Happy April Fools' Day
By Waldo JaquithIn nearly five years of nancies.org's existence, not once have we pulled an April Fools' prank. Every year DMB fans try, of course, though few ever get off the ground. Nobody ever wants to put enough work into them to do anything interesting, and so they're consequently not at all convincing.
This year, that changed.
About a week ago, the over-worked, all-volunteer staff of nancies.org decided to do April Fools' Day right. It was determined that assembling a spoof fan site in place of nancies.org would be best, and musician John Mayer was quickly chosen as the man of choice.
Mayer, for those who are not familiar with him, is a musician that is often compared to Dave Matthews; many fans of Dave Matthews Band deride him as a saccharine bubble-gum wanna-be Dave Matthews. Of course, Mayer has a great deal of of fans in the DMB community, too, and the result is that the mere mention of his name is enough to send DMB fans into a death-spiral of spiteful exchanges.

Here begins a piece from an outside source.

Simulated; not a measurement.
{"material": "amorphous Er₀.₆Ga₀.₄O₁.₅ on GaN", "family": "amorphous insulators on GaN and silicon carbide", "design": {"channel": "GaN", "host": "Er", "guest": "Ga", "share": 0.4, "nitrogen": 0}, "what": "one periodic stack of amorphous Er₀.₆Ga₀.₄O₁.₅ and GaN(0001), with two interfaces", "formula": "Er28Ga138H18N120O78", "method": "Quenched from the melt with the learned potential PET-MAD, and partly relaxed in r²SCAN (our DFT code) with the channel's inner planes held. The barriers use this stack's line-up, HSE06 edges for the channel, and dielectric-dependent PBE0 edges for the vibrating glass. The channel is two mirrored halves, whose backs are capped with hydrogen and face each other across a gap.", "check_against_measurements": {"summary": "Barriers for holes were compared with 18 photoemission values from three groups, mostly of simple oxides on GaN. A change of insulator within one group's values was 0.63 eV off, against 1.03 eV for predicting no change, but among the metal oxides alone it was hardly better than predicting no change. Barriers for electrons failed the same check (1.6 eV off, no better than no change), and oxynitrides, the interface's own dipole and the other properties are unchecked.", "properties": {"barrier for holes": {"bar": "missed, with an error in a change of 0.63 eV, where 0.5 was allowed and predicting no change gives 1.03", "least_change_taken_as_resolved": "0.65 eV"}}, "failed": {"barrier for electrons": "an error in a change of 1.63 eV, against a bar of 0.50 and 1.60 for predicting no change"}}, "known_limit": "Against 12 measured cases on GaN and SiC, ten of this method's conduction edges were within about 0.8 eV, as often high as low. MgO's was about 3 eV too low, and that of an oxide of Al and Ti 1.5 eV too high. So a change in the barrier for electrons between insulators was no better than predicting none. Where our DFT code holds a lanthanide's 4f shell in the core, it uses pslibrary's PAW files with an added f projector. That projector was set by agreement with VASP, so a repeat in VASP isn't wholly independent.", "caveats": ["The learned potential treated Er as Y. DFT has Er with its 4f shell in the core, so the edges leave out any 4f levels.", "By our own rule, a cell is partly crystallised if its cations' strongest Bragg peak is over half a perfect crystal's. Glassy ones have 0.15 to 0.4 of it, and some lie between.", "The hybrid's gaps of these glasses can miss those of real films by about 2 eV either way. Silica's is 9.9 eV against a measured 8.9 (Afanas'ev and Stesmans, 2000), and MgO's barriers on GaN are 2.3 eV for holes and 0.1 for electrons, against a measured 1.2 and 2.8 (Supardan and colleagues, 2019)."], "quench_ps": 13.8, "partly_crystallised": false, "strongest_bragg_peak_of_the_cations": 0.169, "barriers_ev": {"electrons": 1.363, "holes": 0.909}, "r2scan_gap_at_one_k_point_ev": 2.256, "largest_force_left_ev_angstrom": 0.186, "structure_from_learned_potential": {"lattice_angstrom": [[9.567, 5.524, 0.0], [-9.567, 5.524, 0.0], [0.0, 0.0, 46.686]], "sites_fractional": [["Ga", 0.9952, 0.5031, 0.6015], ["Ga", 0.1683, 0.8298, 0.6024], ["Ga", 0.005, 0.004, 0.6042], ["Ga", 0.1688, 0.336, 0.5937], ["Ga", 0.3356, 0.669, 0.6024], ["Ga", 0.3356, 0.166, 0.601], ["Ga", 0.5006, 0.4994, 0.6026], ["Ga", 0.6699, 0.8364, 0.5982], ["Ga", 0.4991, 0.9965, 0.5999], ["Ga", 0.6659, 0.3336, 0.5998], ["Ga", 0.8321, 0.6757, 0.6011], ["Ga", 0.8415, 0.1651, 0.6002], ["N", 0.1665, 0.663, 0.5878], ["N", 0.3325, 0.9978, 0.5871], ["N", 0.1689, 0.1686, 0.5872], ["N", 0.336, 0.5033, 0.5876], ["N", 0.4992, 0.8302, 0.5861], ["N", 0.5004, 0.3328, 0.5869], ["N", 0.664, 0.6654, 0.5867], ["N", 0.8411, 0.0008, 0.5864], ["N", 0.6717, 0.1683, 0.5879], ["N", 0.8307, 0.5048, 0.5877], ["N", 0.0031, 0.8368, 0.5885], ["N", 0.0024, 0.3395, 0.5871], ["Ga", 0.1671, 0.6665, 0.5459], ["Ga", 0.3329, 0.9992, 0.5455], ["Ga", 0.1665, 0.1646, 0.5449], ["Ga", 0.336, 0.5028, 0.545], ["Ga", 0.4995, 0.8327, 0.5449], ["Ga", 0.4998, 0.3333, 0.5454], ["Ga", 0.6664, 0.6659, 0.5452], ["Ga", 0.8352, 0.0, 0.5451], ["Ga", 0.667, 0.1666, 0.5456], ["Ga", 0.8329, 0.5011, 0.5455], ["Ga", 0.0008, 0.8342, 0.5462], ["Ga", 0.9989, 0.3344, 0.5446], ["N", 0.0, 0.5, 0.5316], ["N", 0.1667, 0.8333, 0.5316], ["N", 0.0, 0.0, 0.5316], ["N", 0.1667, 0.3333, 0.5316], ["N", 0.3333, 0.6667, 0.5316], ["N", 0.3333, 0.1667, 0.5316], ["N", 0.5, 0.5, 0.5316], ["N", 0.6667, 0.8333, 0.5316], ["N", 0.5, 0.0, 0.5316], ["N", 0.6667, 0.3333, 0.5316], ["N", 0.8333, 0.6667, 0.5316], ["N", 0.8333, 0.1667, 0.5316], ["Ga", 0.0, 0.5, 0.4897], ["Ga", 0.1667, 0.8333, 0.4897], ["Ga", 0.0, 0.0, 0.4897], ["Ga", 0.1667, 0.3333, 0.4897], ["Ga", 0.3333, 0.6667, 0.4897], ["Ga", 0.3333, 0.1667, 0.4897], ["Ga", 0.5, 0.5, 0.4897], ["Ga", 0.6667, 0.8333, 0.4897], ["Ga", 0.5, 0.0, 0.4897], ["Ga", 0.6667, 0.3333, 0.4897], ["Ga", 0.8333, 0.6667, 0.4897], ["Ga", 0.8333, 0.1667, 0.4897], ["N", 0.1667, 0.6667, 0.476], ["N", 0.3333, 1.0, 0.476], ["N", 0.1667, 0.1667, 0.476], ["N", 0.3333, 0.5, 0.476], ["N", 0.5, 0.8333, 0.476], ["N", 0.5, 0.3333, 0.476], ["N", 0.6667, 0.6667, 0.476], ["N", 0.8333, 1.0, 0.476], ["N", 0.6667, 0.1667, 0.476], ["N", 0.8333, 0.5, 0.476], ["N", 0.0, 0.8333, 0.476], ["N", 1.0, 0.3333, 0.476], ["Ga", 0.1667, 0.6667, 0.4341], ["Ga", 0.3333, 1.0, 0.4341], ["Ga", 0.1667, 0.1667, 0.4341], ["Ga", 0.3333, 0.5, 0.4341], ["Ga", 0.5, 0.8333, 0.4341], ["Ga", 0.5, 0.3333, 0.4341], ["Ga", 0.6667, 0.6667, 0.4341], ["Ga", 0.8333, 1.0, 0.4341], ["Ga", 0.6667, 0.1667, 0.4341], ["Ga", 0.8333, 0.5, 0.4341], ["Ga", 0.0, 0.8333, 0.4341], ["Ga", 1.0, 0.3333, 0.4341], ["N", 0.0, 0.5, 0.4204], ["N", 0.1667, 0.8333, 0.4204], ["N", 0.0, 0.0, 0.4204], ["N", 0.1667, 0.3333, 0.4204], ["N", 0.3333, 0.6667, 0.4204], ["N", 0.3333, 0.1667, 0.4204], ["N", 0.5, 0.5, 0.4204], ["N", 0.6667, 0.8333, 0.4204], ["N", 0.5, 0.0, 0.4204], ["N", 0.6667, 0.3333, 0.4204], ["N", 0.8333, 0.6667, 0.4204], ["N", 0.8333, 0.1667, 0.4204], ["Ga", 0.0, 0.5, 0.3785], ["Ga", 0.1667, 0.8333, 0.3785], ["Ga", 0.0, 0.0, 0.3785], ["Ga", 0.1667, 0.3333, 0.3785], ["Ga", 0.3333, 0.6667, 0.3785], ["Ga", 0.3333, 0.1667, 0.3785], ["Ga", 0.5, 0.5, 0.3785], ["Ga", 0.6667, 0.8333, 0.3785], ["Ga", 0.5, 0.0, 0.3785], ["Ga", 0.6667, 0.3333, 0.3785], ["Ga", 0.8333, 0.6667, 0.3785], ["Ga", 0.8333, 0.1667, 0.3785], ["N", 0.1667, 0.6667, 0.3648], ["N", 0.3333, 1.0, 0.3648], ["N", 0.1667, 0.1667, 0.3648], ["N", 0.3333, 0.5, 0.3648], ["N", 0.5, 0.8333, 0.3648], ["N", 0.5, 0.3333, 0.3648], ["N", 0.6667, 0.6667, 0.3648], ["N", 0.8333, 1.0, 0.3648], ["N", 0.6667, 0.1667, 0.3648], ["N", 0.8333, 0.5, 0.3648], ["N", 0.0, 0.8333, 0.3648], ["N", 1.0, 0.3333, 0.3648], ["H", 0.3333, 1.0, 0.3429], ["H", 0.1667, 0.1667, 0.3429], ["H", 0.3333, 0.5, 0.3429], ["H", 0.5, 0.8333, 0.3429], ["H", 0.6667, 0.6667, 0.3429], ["H", 0.6667, 0.1667, 0.3429], ["H", 0.8333, 0.5, 0.3429], ["H", 0.0, 0.8333, 0.3429], ["H", 1.0, 0.3333, 0.3429], ["Ga", 0.9985, 0.5014, 0.9975], ["Ga", 0.1634, 0.8378, 0.0011], ["Ga", 0.9926, 0.996, 0.9996], ["Ga", 0.1693, 0.3381, 0.0001], ["Ga", 0.3367, 0.6725, 0.9988], ["Ga", 0.3363, 0.1653, 0.9975], ["Ga", 0.4972, 0.5015, 0.0029], ["Ga", 0.6664, 0.8356, 0.0031], ["Ga", 0.5003, 0.0002, 0.0013], ["Ga", 0.6647, 0.3364, 0.0009], ["Ga", 0.8304, 0.6677, 0.0011], ["Ga", 0.8342, 0.1707, 0.9979], ["N", 0.1664, 0.6683, 0.0117], ["N", 0.3333, 0.001, 0.0141], ["N", 0.1661, 0.1654, 0.0113], ["N", 0.3316, 0.5049, 0.0141], ["N", 0.4979, 0.8334, 0.015], ["N", 0.4956, 0.3321, 0.0141], ["N", 0.6652, 0.6669, 0.0152], ["N", 0.8332, 0.0063, 0.0142], ["N", 0.6684, 0.1704, 0.0132], ["N", 0.8342, 0.5023, 0.0134], ["N", 0.994, 0.8334, 0.0149], ["N", 0.0011, 0.3372, 0.0127], ["Ga", 0.1666, 0.6664, 0.0546], ["Ga", 0.3335, 0.0006, 0.0556], ["Ga", 0.1671, 0.1662, 0.0545], ["Ga", 0.3328, 0.501, 0.0559], ["Ga", 0.499, 0.8329, 0.0562], ["Ga", 0.4989, 0.3321, 0.0558], ["Ga", 0.667, 0.6667, 0.0565], ["Ga", 0.8342, 0.0019, 0.0557], ["Ga", 0.6677, 0.1672, 0.0553], ["Ga", 0.8341, 0.5004, 0.0554], ["Ga", 0.999, 0.8335, 0.0561], ["Ga", 0.9998, 0.3339, 0.0549], ["N", 0.0, 0.5, 0.0693], ["N", 0.1667, 0.8333, 0.0693], ["N", 0.0, 0.0, 0.0693], ["N", 0.1667, 0.3333, 0.0693], ["N", 0.3333, 0.6667, 0.0693], ["N", 0.3333, 0.1667, 0.0693], ["N", 0.5, 0.5, 0.0693], ["N", 0.6667, 0.8333, 0.0693], ["N", 0.5, 0.0, 0.0693], ["N", 0.6667, 0.3333, 0.0693], ["N", 0.8333, 0.6667, 0.0693], ["N", 0.8333, 0.1667, 0.0693], ["Ga", 0.0, 0.5, 0.1113], ["Ga", 0.1667, 0.8333, 0.1113], ["Ga", 0.0, 0.0, 0.1113], ["Ga", 0.1667, 0.3333, 0.1113], ["Ga", 0.3333, 0.6667, 0.1113], ["Ga", 0.3333, 0.1667, 0.1113], ["Ga", 0.5, 0.5, 0.1113], ["Ga", 0.6667, 0.8333, 0.1113], ["Ga", 0.5, 0.0, 0.1113], ["Ga", 0.6667, 0.3333, 0.1113], ["Ga", 0.8333, 0.6667, 0.1113], ["Ga", 0.8333, 0.1667, 0.1113], ["N", 0.1667, 0.6667, 0.125], ["N", 0.3333, 1.0, 0.125], ["N", 0.1667, 0.1667, 0.125], ["N", 0.3333, 0.5, 0.125], ["N", 0.5, 0.8333, 0.125], ["N", 0.5, 0.3333, 0.125], ["N", 0.6667, 0.6667, 0.125], ["N", 0.8333, 1.0, 0.125], ["N", 0.6667, 0.1667, 0.125], ["N", 0.8333, 0.5, 0.125], ["N", 0.0, 0.8333, 0.125], ["N", 1.0, 0.3333, 0.125], ["Ga", 0.1667, 0.6667, 0.1669], ["Ga", 0.3333, 1.0, 0.1669], ["Ga", 0.1667, 0.1667, 0.1669], ["Ga", 0.3333, 0.5, 0.1669], ["Ga", 0.5, 0.8333, 0.1669], ["Ga", 0.5, 0.3333, 0.1669], ["Ga", 0.6667, 0.6667, 0.1669], ["Ga", 0.8333, 1.0, 0.1669], ["Ga", 0.6667, 0.1667, 0.1669], ["Ga", 0.8333, 0.5, 0.1669], ["Ga", 0.0, 0.8333, 0.1669], ["Ga", 1.0, 0.3333, 0.1669], ["N", 0.0, 0.5, 0.1806], ["N", 0.1667, 0.8333, 0.1806], ["N", 0.0, 0.0, 0.1806], ["N", 0.1667, 0.3333, 0.1806], ["N", 0.3333, 0.6667, 0.1806], ["N", 0.3333, 0.1667, 0.1806], ["N", 0.5, 0.5, 0.1806], ["N", 0.6667, 0.8333, 0.1806], ["N", 0.5, 0.0, 0.1806], ["N", 0.6667, 0.3333, 0.1806], ["N", 0.8333, 0.6667, 0.1806], ["N", 0.8333, 0.1667, 0.1806], ["Ga", 0.0, 0.5, 0.2225], ["Ga", 0.1667, 0.8333, 0.2225], ["Ga", 0.0, 0.0, 0.2225], ["Ga", 0.1667, 0.3333, 0.2225], ["Ga", 0.3333, 0.6667, 0.2225], ["Ga", 0.3333, 0.1667, 0.2225], ["Ga", 0.5, 0.5, 0.2225], ["Ga", 0.6667, 0.8333, 0.2225], ["Ga", 0.5, 0.0, 0.2225], ["Ga", 0.6667, 0.3333,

We approached Bryan Hargrave, who runs The John Mayer Trading Page, and Veronica Varos, of This Desire, another John Mayer website. Each of them graciously allowed us to borrow portions of their site's contents for the purpose of April Fools' Day. Using the raw materials from each website, we spent the weekend of the 29th-30th writing a templating engine, assembling the graphics, inventing a plausible layout, and converting all of existing content's HTML into code that our crude templating engine would understand. After about six hours of work, a site with several hundred pages was in place, containing everything from a discography to lyrics, complete setlist archives for 2002 to a FAQ. Not a single detail was left untouched, from the fanboy-quirks that make fan sites what they are (the text "your body is a wonderland...I hope you know that" embedded in the fine print at the bottom of the page) to jabs at Dave Matthews Band ("Producer John Alagia worked with Dave Matthews Band before discovering -- and preferring -- John Mayer"), a convincing-looking poll (we decided that 38% would think that the site's new focus was "Very Good") to a copyright page crediting Columbia Records and John Mayer for "portions of the site." The entire site was a completely legitimate John Mayer fan site. Everything was in place for a totally-convincing April Fools' Day prank.